There are several ways of going about this, depending on what
you are doing. I don't know of a way to do it without using
Python to wrap the object in a class which knows what to do
with the rest of the URL.

For example, say you are extracting a document from a SQL
database but you want the client to save the data with a
specific filename (stored in the database?). You can set
the headers via something like:
<!--#call "RESPONSE.setHeader('Content-Disposition', 
        'attachment; filename='+filename)"-->

But 'filename' isn't standard (AFAIK) and isn't implement in all
browsers. However, if you include the filename as the last component
of the URL, browsers can (usually) deal with that. So what you need
is some sort of __getitem__ or __bobo_traverse which knows how to
deliver the correct file data given a query and the 'filename'.
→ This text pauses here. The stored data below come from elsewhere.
{"compound": "wurtzite cadmium sulfide", "space_group": "No. 186", "system": "shear strain of +6.75% between the [0001] and [11̄00] directions", "method": "GGA-PBE", "remark": "without LO-TO splitting", "highest Γ-point phonon frequency [1/cm]": 279, "lab value": "CdS (F-43m): highest zone-centre phonon 246 cm⁻¹ (film, 4.1 nm, 100 K, in situ resonant Raman)"}
{"compound": "C15 Co₂Ti", "space_group": "No. 227", "method": "GGA-PBEsol", "remark": "without LO-TO splitting", "highest Γ-point phonon frequency [1/cm]": 393}
{"compound": "ordered K₀.₅Na₀.₅TaSe₃", "space_group": "No. 123", "method": "SevenNet-l3i5 (machine-learned potential)", "remark": "without LO-TO splitting", "highest Γ-point phonon frequency [1/cm]": 233}
{"compound": "ordered AlP₀.₂₅As₀.₅Sb₀.₂₅", "space_group": "No. 8", "system": "in the Ga₄PAs₂Sb lattice", "method": "GFN1-xTB (tight binding)", "remark": "without LO-TO splitting", "highest Γ-point phonon frequency [1/cm]": 342}
{"compound": "alpha-nickel(II) sulfide", "system": "biaxial ε∥ = +3.6%, (0001) plane", "method": "r²SCAN", "remark": "without LO-TO splitting", "highest Γ-point phonon frequency [1/cm]": 282, "lab value": "unstrained NiS (R3m): highest zone-centre phonon 370 cm⁻¹ (Raman)"}
{"compound": "rutile tin dioxide", "system": "biaxial ε∥ = +0.75%, (110) plane", "method": "rigid-ion Morse (force field)", "remark": "without LO-TO splitting", "highest Γ-point phonon frequency [1/cm]": 845, "lab value": "unstrained SnO2 (rutile, P42/mnm): highest zone-centre phonon 776 cm⁻¹ (B2g Raman)"}
{"compound": "ordered Ta₀.₅Nb₀.₅O₂", "space_group": "No. 109", "method": "PET-OMat-S (machine-learned potential)", "remark": "without LO-TO splitting", "highest Γ-point phonon frequency [1/cm]": 715}
{"compound": "titanium monosilicide (TiSi)", "space_group": "No. 65", "method": "PET-OMAD-S (machine-learned potential)", "remark": "without LO-TO splitting", "highest Γ-point phonon frequency [1/cm]": 369}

How you invoke the __bobo_traversee__ is the hard part. :^) If
you are doing a SQL query with a SQL Method, you can use the
Advanced Options to specify the Class name which will wrap the
SQL method results. That class would include a __bobo_traverse__
method which takes the key (the filename part of the URL) and
returns the result.  Note that you might not even use the key
because you might have all the info needed already. The 
__bobo_traverse__ method could set the mime headers, etc
and ship the data out via a str() method or such.

In the above example, the method preceeds the virtual part of
the URL, You can reverse the order and have many, many virtual
URL components preceed the method, again, using __bobo_traverse__.
I do this with my tabular data mining product I am working on.